Only a few weeks after Maple Ridge applied for a federal grant to improve Albion Sports Complex, the city has learned it will get the entire half million dollars.
Council told staff June 15 to apply for the grant from the Canada 150 Community Infrastructure Program. The money will be used to convert two, under-used full-sized gravel soccer fields into smaller artificial fields.
MP Randy Kamp and Mayor Nicole Read both announced Friday that Maple Ridge will get $500,000.
What’s still to be resolved is the actual layout of the artificial turf areas.
That will be determined after intensive consultation with user groups.
Dividing the space, which now has two full-size soccer fields, into three or four smaller ones will allow Super 8 soccer, rugby, football and lacrosse to be played. Pathways would divide the fields. Artificial sports fields allow constant use while providing practice space to take the pressure off the full-size fields.
David Boag, director of parks and facilities, said there is steady and increasing demand for artificial fields, even after the construction of one at Samuel Robertson Technical, Westview and Pitt Meadows secondary schools.

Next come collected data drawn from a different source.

Simulation summary

| Compound | Space group | Case | Theory | Remark | Result |
|---|---|---|---|---|---|
| CuAl7 | Fm-3m | - | r²SCAN | - | lattice constant a 7.877 Å |
| USbTe(100) slab | P4/nmm | 10.6 Å thick layer | GGA-PBEsol | - | surface energy 0.97 J/m2 |
| Au4Ag3Al | P4/mmm | neutral Au vacancy defect (12-fold site), simulation box of 32 atoms | r²SCAN | - | mean outward shift of the defect site's first shell of neighbours -0.038 Å; largest shift of a host atom 0.061 Å |
| ordered TiAuAl0.75In0.25 | Imm2 | - | r²SCAN | doubtful: the average over energy may be far from the value at the Fermi level itself, and can even change the other way | density of states within about 0.4 eV of the Fermi level 0.777 states/eV per atom |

Calculated properties

## FeCu4S4 [I-42m], Sn substituting for Fe, 1 in 4
PET-OMat-S (machine-learned potential) results
substitution energy E_sub: 1.61 eV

DFT results

r2SCAN predicts that tetragonal lanthanum nickel zinc antimonide (La$_2$Ni$_4$ZnSb$_3$) (#115) has a reflectance (450 nm) of 39 %, a reflectance (550 nm) of 46 %, a reflectance (633 nm) of 44 % and a reflectance (650 nm) of 44 %.

r²SCAN+rVV10 predicts that orthorhombic barium gallium bismuth antimonide (Ba$_2$GaBiSb) (#59) has a permittivity at 633 nm (ε1) of 6.7 and a permittivity at 633 nm (ε2) of 10.

r2SCAN predicts that monoclinic GaSrSbO$_5$ (#15) (remark: elastically unstable) has an elastic constant (C11) of 173 GPa, an elastic constant (C12) of 71.1 GPa, an elastic constant (C13) of 73.1 GPa, an elastic constant (C22) of 260 GPa, an elastic constant (C23) of 89.5 GPa and an elastic constant (C33) of 226 GPa.

r2SCAN predicts that tetragonal intermetallic Mg$_4$Rh$_3$Pt (#139) has a colour CIELAB (L*) of 82, a colour CIELAB (a*) of -1, a colour CIELAB (b*) of 6 and a colour CIELAB (C*) of 6.

r2SCAN predicts that BaCa3Ga2 (Cmmm) has an elastic constant (C11) of 30.3 GPa, an elastic constant (C12) of 18.9 GPa, an elastic constant (C13) of 27.2 GPa, an elastic constant (C22) of 38.2 GPa, an elastic constant (C23) of 11.9 GPa and an elastic constant (C33) of 33.6 GPa.

HSE06 predicts that monoclinic thallium molybdenum chloride (Tl$_3$MoCl$_7$) (#8) has a calculated least direct gap of 1.29 eV.

r2SCAN predicts that tetragonal intermetallic MnPd$_3$ (#139) (remark: metallic, and in good metals electrons carry most of the heat) has a bulk over shear modulus of 3.00, a longitudinal sound speed of 4.70 km/s, a transverse sound speed of 2.26 km/s, a mean sound speed of 2.54 km/s, a Debye temperature of 307 K and a minimum lattice thermal conductivity of 0.85 W/(m K).

r2SCAN predicts that B2 HgLa has a mean Bader basin volume (La) of 25.4 Å³ and a mean Bader basin volume (Hg) of 33.7 Å³.

r2SCAN predicts that BaAu6Si2 (P4/mmm) has an electrons per atom (filled shells, Ba 5p) of 6.0, a band centre from the Fermi level (filled shells, Ba 5p) of -14.29 eV, an electrons per atom (filled shells, Au 5d) of 9.7, a band centre from the Fermi level (filled shells, Au 5d) of -4.75 eV, an electrons per atom (filled shells, Si 3p) of 3.4 and a band centre from the Fermi level (filled shells, Si 3p) of -4.04 eV.

r2SCAN gives orthorhombic intermetallic Nb$_3$Pd (#65) a volume of 17.1 Å³ per atom.

r²SCAN shifted to the HSE06 gap + SOC gives monoclinic rubidium bismuth molybdate (#14) an onset of direct absorption at 1 per μm of 3.80 eV, a calculated onset above band gap of 0.00 eV, an onset of direct absorption at 10 per μm of 3.84 eV, a direct absorption at 589 nm of 0.00 per μm and an efficiency of an ideal solar cell 0.5 μm thick by direct absorption of 0.3 %.

r²SCAN+rVV10 predicts that orthorhombic cesium gold neptunium sulfide (CsAuNpS$_3$) (#63) has an energy above hull of 0.0 meV/atom, a cohesive energy of 4.54 eV/atom, a density of 6.84 g/cm³ and a formation energy with spin-orbit coupling of -1.404 eV/atom.

r2SCAN predicts that tetragonal intermetallic Zr$_2$Ni$_9$Zn (#123) has a calculated band gap of 0.00 eV.

r2SCAN gives tetragonal intermetallic BaAu$_2$ (#141) a plasma frequency of 3.52 eV, a rms Fermi velocity of 6.13 ×10⁵ m/s, a resistivity times mean free path of 26.0 ×10⁻¹⁶ Ω m², a lowest plasma frequency of 2.77 eV, a highest plasma frequency of 4.67 eV and a resistivity times mean free path along best axis of 14.6 ×10⁻¹⁶ Ω m².

r2SCAN predicts that hexagonal Rh$_3$Ti$_3$Ge$_2$Si (#189) has a reflectance (450 nm) of 54 %, a reflectance (550 nm) of 50 %, a reflectance (633 nm) of 51 % and a reflectance (650 nm) of 51 %.

r2SCAN gives rhombohedral intermetallic Mg$_4$Au$_2$Zn (#166) a field gradient Vzz (Zn) of -0.05 ×10²¹ V/m², a field gradient's asymmetry (Zn) of 0.00, a quadrupole coupling size (Zn) of 0.147 MHz and a highest NQR line (Zn) of 0.044 MHz.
## second transition state for cleavage of the Ga–P bond in the GaP cluster model Ga(OH)2(H2O)-PH2 by OH⁻ in water, 4 further explicit waters, etchant at 1 mol/L, hydrolysis; at this point: H transfer
ωB97M-V/SMD//B3LYP-D4 results
intrinsic atomic orbital charge on the central Ga: 1.36 e
intrinsic atomic orbital charge on the leaving P: -0.53 e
Simulation summary

Within r2SCAN, monoclinic ordered CaSe<sub>0.2</sub>S<sub>0.8</sub> in C2/m (absolute temperature 600 K) is found to have a phonon thermal conductivity (κ<sub>ph</sub>) of 4.7 W m-1 K-1, a phonon thermal conductivity of the isotopically pure crystal of 4.8 W m-1 K-1, a lattice thermal conductivity κ<sub>L</sub> for 100 nm grains of 3.5 W m-1 K-1, a lattice contribution to the thermal diffusivity of 2.7 mm²/s, a C<sub>V</sub>/V of 1.72 MJ/(m³ K) and a C<sub>v</sub>-weighted anharmonic phonon linewidth as % of frequency of 2.1.
Within r2SCAN+U, CoFeTa4O12 in Cmmm (at 600 K) is found to have a phonon thermal conductivity (κ<sub>ph</sub>) of 3.3 W m-1 K-1, a phonon thermal conductivity of the isotopically pure crystal of 3.3 W m-1 K-1, a lattice thermal conductivity κ<sub>L</sub> for 100 nm grains of 2.8 W m-1 K-1, a lattice contribution to the thermal diffusivity of 0.98 mm²/s, a C<sub>V</sub>/V of 3.31 MJ/(m³ K) and a C<sub>v</sub>-weighted anharmonic phonon linewidth as % of frequency of 7.4.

r²SCAN run on trigonal AgReO4 [P3121] finished: crystallographic density Dx = 5.88 g/cm³, energy relative to the most stable decomposition products = 56 meV/atom, atomisation energy per atom = 4.99 eV per atom; vs lab value: AgReO4 (I41/a): density 6.96 g/cm³
r²SCAN run on rhombohedral SrCaAg2I6 [R-3] finished: crystallographic density Dx = 4.48 g/cm³, energy relative to the most stable decomposition products = 48 meV/atom, atomisation energy per atom = 2.94 eV per atom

“They allow the unlimited play we need to support youth development in soccer, and football, and rugby and lacrosse,” said Bruce McLeod, manager of parks planning.
As well, the Albion project insures that no other natural or artificial turf fields in Maple Ridge or Pitt Meadows will be affected and instead will make better use of existing field space.
The gravel fields were installed in 1998 as an alternative for teams when the natural turf fields were closed due to weather.
But now that there are three artificial fields, demand has fallen and the gravel fields are only used as a last resort, Boag told council previously.
It’s doubtful a full-size soccer pitch will be part of the project.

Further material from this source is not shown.